Current state-of-the-art natural language processing models are highly dependent on large-scale labeled data. However, the amount of labeled data for specific tasks tends to be limited due to the following characteristics of natural language processing including difficult data labeling, various task types, as well as large differences and frequent emergency among domains. Therefore, it is of great significance to study how to construct high-precision natural language processing systems based on a small amount of labeled data, i.e., learning with fewer labels (LFL). Nevertheless, the existing LFL systems are often inadequate when faced with natural language processing, since the latter also has the characteristics of knowledge-dependent understanding, symbolic representation, and diverse tasks.

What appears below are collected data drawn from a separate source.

DFT results

crystal & symmetry & system & functional & RMS displacement of Sb along one axis at 298 K (r2SCAN+rVV10) [Å] \\
\hline
La3Au3Sb4 & #220 & - & r2SCAN+rVV10, harmonic & 0.084 \\
BaMg2Sb2 & #164 & element: Sb & r2SCAN+rVV10, harmonic & 0.096 \\
BaRu2Sb2 & #139 & element: Sb & r2SCAN+rVV10, harmonic & 0.085 \\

DFT results

compound  space group  experimental value  method  remark  enthalpy of formation [eV per atom]
SnFeLa3  P4mm  -  r2SCAN+rVV10  -  -0.36
Hg3BeTeS3  R3m  -  GAM  doubtful: this method may have relaxed the cell to another structure than the given one  -0.03
Ca2Cu2Sn  Cmmm  -  LDA  doubtful: it relaxed to a cell whose proportions differ from the given one's by over 8%  -0.33
AlAu  P6_3/mmc  AlAu (β): formation enthalpy = -77.4 kJ/mol, or -0.401 eV/atom  RPA@r2SCAN  -  -0.30
Ti2CSi  Imm2  -  HSE06  -  -0.50
V2GaInO8  C2/m  -  WC  doubtful: it includes the strain energy of another functional's geometry  -2.25
InTlFr2Br6  Fm-3m  -  PET-MAD-S 1.6+D3(BJ) (machine-learned potential)  -  -1.63
CdRb2FCl3  Immm  -  HSE06  -  -1.97
CdN6  C2  CdN6 (Pbca): formation enthalpy = 107.8 kcal/mol, or 0.6678 eV/atom (298 K)  r²SCAN  -  0.47
In3As2P  I-4m2  -  LDA  -  -0.20
In2S2Se  Imm2  -  LDA  -  -0.56
Pt2TaSe5Te  Cm  -  HSE06+D3(BJ)  -  -0.50
In2ZnSiO6  R3  -  MACE-MPA-0 (machine-learned potential)  -  -1.95
Ru2W3CN4  P3m1  -  r²SCAN  -  0.06
B19 PtV  Pmma  -  LDA  -  -0.59
HfZr3CN2  Imm2  -  r2SCAN+SOC  -  -1.43
MgZnSe2  P3m1  -  LDA  -  -0.93
TiHf2Se6  R-3  -  vdW-DF2  -  -1.26
TiPtSi  P63mc  -  vdW-DF-cx  doubtful: it includes the strain energy of another functional's geometry  -0.95
NiBaSi2  R3m  -  r²SCAN  -  -0.48
Cd2Au2La  I4/mmm  -  r²SCAN  -  -0.61
Cd3PbS4  Cm  -  r²SCAN  -  -0.72
Al4Pt2RhCu  P4mm  -  r2SCAN+SOC  -  -0.82
Hg2Pb2SSeTe2  Cmm2  -  LDA  -  -0.13
Zr6ScGa2P3  C2/m  -  r²SCAN  -  -0.84
Ca3Li2Zn2P4  P-3m1  -  LDA  doubtful: it includes the strain energy of another functional's geometry  -0.91
LaCuAs2  R-3m  -  TM  -  -0.62
CaPdLiZn  R3m  -  HSE06  -  -0.48
K4Br2IClF4  Amm2  -  r²SCAN  -  -2.02
VRb2F4  I4/mmm  -  GGA-PBEsol  -  -2.64
InCu3Sb  P-6m2  -  HSE06  -  0.06
Re5V3  P4/mmm  -  BLYP  -  -0.22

This project will conduct a comprehensive and in-depth study on LFL natural language processing from levels of theory and method. Firstly, we study cognitive and machine learning related theories for LFL. Then, we propose a general pre-trained language model for LFL based on the above theories; the focus is on the efficient and robust adaptation of the model to downstream tasks, as well as knowledge transfer among downstream tasks. As a more reasonable verification of the effectiveness of various methods, we construct a new LFL natural language processing evaluation system. Consequently, the ultimate goal of this project is to significantly improve the ability of LFL natural language processing models and narrow the gap between artificial intelligence and human intelligence.

This project is supported by the National Natural Science Foundation of China (NSFC) via grant 62236004

Project period: 2023.1.1 -- 2027.12.31